Nov 30, 2010 15:20 GMT  ·  By
Thomas Howard, 3rd Duke of Norfolk  1473 - 1554. Norfolk was one of the chief courtiers and advisors of Henry VIII and was also uncle to Anne Boleyn and Catherine Howard. This tomb is regarded as one of the finest examples of Renaissance sculpture in Euro
   Thomas Howard, 3rd Duke of Norfolk 1473 - 1554. Norfolk was one of the chief courtiers and advisors of Henry VIII and was also uncle to Anne Boleyn and Catherine Howard.
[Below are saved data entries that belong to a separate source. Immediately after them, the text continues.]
## amorphous Si0.62Al0.29La0.09O1.81
an ML model of a learned potential results
ρ_mass: 2.7 g/cm^3

## amorphous Al0.76N0.24
ML-r2SCAN results
remark: a learned potential made the glass
formation energy E_f: -0.5 eV atom⁻¹

## amorphous Co80B20 oxide
ML-r2SCAN+rVV10 results
remark: a learned potential made the glass
Young modulus: 94 GPa

## junction between Si1−xGex (x = 0.4375) and Ge on a (110) In0.625Ga0.375P substrate
ML-HSE06 + SOC results
remark: this method failed a lab check
electron barrier from Si0.5625Ge0.4375 into Ge: 0.1 eV

## Mo3Ni electrode on HfO2
ML-r2SCAN results
remark: a learned potential made the glass
unrelaxed W_sep: 2.6 J/m^2

## Sr3Al3ZnGe4 [Immm]
ML-r2SCAN results
shear modulus of elasticity: 32 GPa

## MoPt on amorphous HfO2
ML-r2SCAN results
remark: a learned potential made the glass; this method failed a lab check
effective work function of the metal on the dielectric: 4.3 eV

## BaFe2GeSe6 [P3_2], substitutional Rb on the Ba site (Rb_{Ba})
ML-HSE06 results
remark: further charges may be stable
(+/0) defect level above the top of the valence band: 0.2 eV

## junction between ZnxCd1−xSe (x = 0.3125) and CdxMg1−xSe (x = 0.625) on a (001) In0.75Al0.25As substrate
ML-HSE06 + SOC results
remark: this method failed a lab check
hole barrier from Zn0.3125Cd0.6875Se into Cd0.625Mg0.375Se: 0.3 eV

## Rb2BaOs2O7 [I4/mmm]
ML-r2SCAN results
optical dielectric constant: 6.5

## Br solute in hcp Co at 750 K
ML-r2SCAN results
grain-boundary segregation free energy ΔG_seg: -1.1 eV

## Cs2TeF7 [C2/c]
ML-r2SCAN results
average electron effective mass: 13 m_e

## InGaAs2(100) [zincblende (110)] with a BaNiO3(11-20) overlayer
ML-r2SCAN+rVV10 with HSE06 band edges results
hole barrier from BaNiO3 into InGaAs2: -2.6 eV

## NiPdCl4 [P-1]
ML-HSE06 results
predicted bandgap energy: 2.6 eV

## AGGS [I-4], substitutional N on the S site (N_{S})
ML-r2SCAN with HSE06 band edges results
remark: further charges may be stable
(0/-) defect level above the top of the valence band: 1.1 eV

## amorphous Si81La9Ba8Co2 oxynitride with 50% N
ML-r2SCAN+rVV10 results
remark: a learned potential made the glass
mass density ρm: 3.5 g/cm^3

## platinum [Fm-3m], dilute Ti impurity
ML-r2SCAN results
E_sol relative to the pure solute element: -4.1 eV

## amorphous Te0.59Si0.18As0.16P0.07
ML-r2SCAN results
remark: a learned potential made the glass
zero-frequency dielectric constant: 17

## Cr(110) on a Mo2N(101) substrate
ML-r2SCAN+rVV10 results
remark: this method failed a lab check
separation work: 4.1 J/m^2

## Mg7Nb3SnB6Sb3O30 [C2/m]
ML-r2SCAN results
κL (avg., isotopically pure, 300 K, r2SCAN-BTE): 4 W m-1 K-1

## La2Pd2O5(100) with a CeO2(111) overlayer
ML-r2SCAN+rVV10 with HSE06 band edges results
hole barrier from CeO2 into La2Pd2O5: -1.2 eV

## amorphous Hf0.3Ge0.3W0.25Sn0.15O2.25
ML-r2SCAN+rVV10 results
remark: a learned potential made the glass
mass density ρm: 6.1 g/cm^3

## amorphous Ti0.59Y0.21Al0.2O1.79
ML-r2SCAN+rVV10 results
remark: a learned potential made the glass
mass density ρm: 4.1 g/cm^3

## KO(010) on a BaSnO3(100) substrate
ML-r2SCAN+rVV10 results
remark: this method failed a lab check
ideal work of separation (W_sep): 1.5 J/m^2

Estimates from a network trained on simulations (not calculations):

We ran ML-r²SCAN on MgZr6Co2Pd3 (space group P4/mmm, tetragonal) and found that its imaginary dielectric function ε_2(633 nm) is 18.
We ran ML-r²SCAN+rVV10 on Ba2HgBi2 (space group Cmc2_1, orthorhombic) and found that its ε_2 at 1.25 eV excluding the intraband (Drude) term is 8.
When Ra2BiIrO6 (space group P-1, triclinic) is calculated with ML-r²SCAN shifted to the HSE06 gap, the predicted onset–gap separation (E_onset − E_gap) is 0.08 eV.
When Sr3Sn6Pt2Au (space group P-3m1, trigonal) is calculated with ML-r²SCAN, the second-order elastic constant C33 is 86 GPa.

Task: estimate the ML-r2SCAN meta-GGA result for Tc in W at 800 K.
Answer: ΔG_seg at grain boundaries -0.59 eV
Estimates, from a fitted model

For each compound: ML-estimated volume per atom [Å³]; ML-estimated θ_D [kelvins]; ML-estimated formation enthalpy per atom [eV/atom]; ML-estimated melting point [kelvins]
H1 Li1 Mo1 Ni1 O5: 11.03 410 -1.77 1100
Er1 Li3 O18 P6: 12.08 475 -2.71 1100
B5 Br1 C1 O3 S5: 19.13 275 -1.04 670
PrK3Se8As2: 30.6 161 -0.95 890
Dy1 Ga1 Os1: 18.81 255 -0.51 1800
Cl1 Hg1 Mg1 O1: 17.61 217 -1.74 1000
BaSi₁.₄Ti₀.₆O₅: 13.94 451 -3.30 1700
Zn2SiTe2Se2: 26.4 224 -0.57 1200
Br3 Mo1 N13 Si9: 14.07 541 -1.09 1700
monoclinic B1 H2 K1 O7 Si2 (#4): 11.44 496 -2.51 1000
rhombohedral Al3 Co4 O12 Sc1 (#155): 8.73 727 -2.43 1900
Cs2 Fe3 Hf1 Se6: 27.7 173 -1.01 1400
Br3 Mo1 O15 Yb9: 15.01 317 -3.29 2100
TeHgOF3: 16.16 166 -1.54 650
As2 Fe2 Mg1: 15.65 285 -0.36 1300
Cl3 Cu1 Hg1 K4 O2: 23.6 193 -1.60 790
PrSiOs0.1Ru0.9: 20.2 284 -0.77 1800
Cs4 F12 Ru1 Zn2: 17.46 222 -2.74 950
Fe1 Ge1 O6 P1: 11.61 517 -2.09 1300
H12PtC4Se2Cl4O2: 13.17 198 -0.40 390
GaAuY: 20.3 276 -0.82 1600
B1 H1 O3 Sn1: 12.54 303 -1.82 790
F1 Ge3: 18.80 267 -0.70 670
TaH10SN3O2: 9.77 297 -0.74 560
NdZnB₁.₂₅La₃.₇₅O₁₀: 14.03 385 -3.41 2000
Dy3 Hg2: 26.6 175 -0.49 1500
SrSn3O: 24.5 201 -1.04 970
Bi2 H5 O10 P3: 12.53 271 -1.60 710
Sr2Ni(PO5)2: 12.65 431 -2.55 1400
Cd1 Rh1 Sm1: 21.2 211 -0.60 1300
Cu2 Fe1 K2 S5 Sn1: 22.6 244 -0.82 1000
Cd41 Mn8: 20.7 201 0.03 760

This tomb is regarded as one of the finest examples of Renaissance sculpture in Euro

Tools developed in Space Science will serve in the analysis of a group of Renaissance Tomb-Monuments in Suffolk, in order to unravel their mysterious past and give new insights into the Tudor Reformation, all this without touching the monuments.

This is an innovative Heritage Science project led by the University of Leicester, and it brings together space scientists, art-historians, archaeologists and museologists from Leicester, as well as historians from Oxford and Yale, and archaeologists and scientists from English Heritage.

First of all, the researchers will analyze the great Renaissance monuments of Thomas Howard, third Duke of Norfolk (1473 - 1554) and of Henry Fitzroy (1519 - 1536), Duke of Richmond, the illegitimate son of Henry VIII.

Principal Investigator Dr Phillip Lindley, from the University of Leicester Department of History of Art and Film, said that “both monuments seem to have been dramatically altered when they were moved in the middle of the sixteenth century from their original locations in Thetford Priory to Framlingham Parish Church, where they now stand.

“Puzzlingly, pieces excavated at Thetford in the 1930s seem to have originally belonged to these monuments and this suggests that they used to look very different from what we now see.

“We shall virtually disassemble the monuments and reconstruct their original forms for the first time in half a millennium, trying to integrate the excavated fragments in our virtual reconstructions.

“It is as if we have two (or more) three-dimensional jigsaws: we need first to sort the pieces out and then put them back together.”

Thanks to scanning and all the analytical techniques from Space Science, there is no need to even touch the monuments, and this is the whole idea of the project.

As for the original painted surfaces, material analysis using XRF, RAMIN, and other non-destructive techniques will give all the necessary information.

Dr Lindley said that the “key to this program is the innovative employment of techniques borrowed from Space Science, principally three-dimensional scanning and non-destructive materials analysis, to solve a complex set of historical, archaeological and art-historical problems.”

The project will also represent a case study, which will adapt techniques for analysis, display and interpretation, making them largely transferable, and contributing to the innovative deployment of science in the Cultural Heritage Sector.

Being an interdisciplinary research program in Cultural Heritage, it is funded by a major award from the Science and Heritage Program of the Arts and Humanities Research Council (AHRC) and the Engineering and Physical Sciences Research Council (EPSRC), of an overall value of £497,000 with an additional three fully-funded PhD studentships.

The research project is led by Dr Phillip Lindley and includes work teams from the University of Leicester departments of History of Art & Film (Dr Lindley, with Dr Jackie Hall), the Space Science Center (Prof George Fraser), Museum Studies (Dr Ross Parry) and Computer Science (Dr Effie Law), along with collaborating groups from Oxford (Dr Steve Gunn) and Yale universities (Dr Lisa Ford), and in English Heritage (Jan Summerfield, Dr Paul Bryan).